There is the virtue reality of primarily text-based interaction punctuated periodically by synchronous, video-streamed performances, as you are wont to call them. Their virtuality is rooted in the medium through which they manifest, but they have real, direct effects, I find, but more unforeseen, knock-on effects as well. I find they stimulate me cognitively, but also affectively, for in the end, they are real, human interactions. I have never once been tempted to wonder whether any of you are robots, automatons, or not-yet-publicly-known strain of AI. We all accept that the medium imposes limitations on that interaction, but I would say due to our expansive experience with it, we also overcome some – though certainly not all – of those limitations. The significance of the impacts of those interactions is directly reflected in the text-based interludes as it is in the videos as well.
For any random, unknown passer-by who decides to watch a video and perhaps read the pre- or post-video threads … well, for them, I’d say this is one kind of virtual reality, but it is one, at least to my mind, that is much akin to quality reading in general. There are some people I know who are skimmers for information: any kind of text they encounter is really nothing more than container of potential information from which they can take what they want or need for whatever reasons they may have. This is a more virtual reality than the one we participants experience, to be sure, and one, I would assert, is much more superficial than the one we experience. This is not to say that these people could not encounter something that triggers a much deeper and longer lasting effect of some kind, but I would think this rarer than in situations where the interaction is more intense.
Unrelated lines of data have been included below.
{"compound": "TiWO₄", "space_group": "Cmmm", "system": "ε_biax = +1.2% in the (001) plane", "method": "PBE", "volume [Å3/atom]": 11.2}
{"compound": "antiperovskite La₃AlC", "system": "ε_biax = -3% in the (001) plane", "method": "PBE", "volume [Å3/atom]": 27.0}
{"compound": "InTe", "space_group": "P63/mmc", "system": "-0.75% uniaxial strain along [11-20]", "method": "r2SCAN+rVV10", "volume [Å3/atom]": 35.8, "measured": "unstrained InTe (Fm-3m): volume = 29.22 Å³/atom (diffraction)"}
{"compound": "ordered Cd₀.₅Zn₀.₅SnO₃", "space_group": "R3", "system": "ordered, space group R3, 77% unlike pairs", "method": "PBE", "volume [Å3/atom]": 12.5}
{"compound": "SrCa₂MgSi₂", "space_group": "Pmn2₁", "method": "PBE", "volume [Å3/atom]": 28.6}
{"compound": "TiHf₂C₂N", "space_group": "I4mm", "method": "PBEsol", "volume [Å3/atom]": 11.3}
{"compound": "TiAl", "space_group": "P6̄m2", "system": "ε_biax = +3% in the (0001) plane", "method": "PBE", "volume [Å3/atom]": 17.3}
{"compound": "Li₂SrNb₂O₇", "space_group": "I4/mmm", "method": "PBEsol", "volume [Å3/atom]": 11.7, "measured": "volume = 11.76 Å³/atom (diffraction)"}
{"compound": "NaBaZrBiO₆", "space_group": "I4̄m2", "method": "PBE", "volume [Å3/atom]": 14.9}
{"compound": "ordered AlP₀.₂₅As₀.₇₅", "space_group": "Cm", "method": "PET-MAD-S 1.6 (machine-learned potential)", "volume [Å3/atom]": 22.3}
{"compound": "rock-salt ZrN", "method": "r²SCAN", "volume [Å3/atom]": 12.1, "measured": "volume = 11.99 Å³/atom (diffraction)"}
{"compound": "Ru₂RhCoAl₄", "space_group": "P4/mmm", "method": "SevenNet-l3i5 (machine-learned potential)", "volume [Å3/atom]": 13.1}
{"compound": "AlSc₂Ga₃N₆", "space_group": "P3m1", "method": "PBEsol", "volume [Å3/atom]": 9.8}
{"compound": "TiNbCu₂", "space_group": "Pmm2", "system": "at 2 gigapascals", "method": "PBE", "volume [Å3/atom]": 14.7}
{"compound": "Mg₆LaCu", "space_group": "Amm2", "system": "at 1.5 gigapascals", "method": "PBE", "volume [Å3/atom]": 23.0}
{"compound": "In₂AlP₃", "space_group": "Imm2", "method": "PBE", "volume [Å3/atom]": 24.5}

First-principles data

According to HSE06 hybrid DFT, In$_3$AlSbP$_3$ (Pmm2, orthorhombic) (on the lattice of In3AlAsP3) has a calculated lowest direct bandgap of 1.413 eV.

And then, there is that glove-and-goggle experience that originally gave rise for the name. That experience is one that is qualitatively different from any I’ve had before or since. It is really a virtual reality, one that before you put on the equipment you know is not “real” and one that you know, once you take the equipment off, was not “real”, but nevertheless leaves a kind of indelible impression. It’s not mind-blowing, but it is certainly mind-bending. This is the one I am most willing to dub as virtual, for other than the objects and environment which are being simulated, there is no real substance to it. A lot of form, very little substance. Sort of the opposite of our conversations.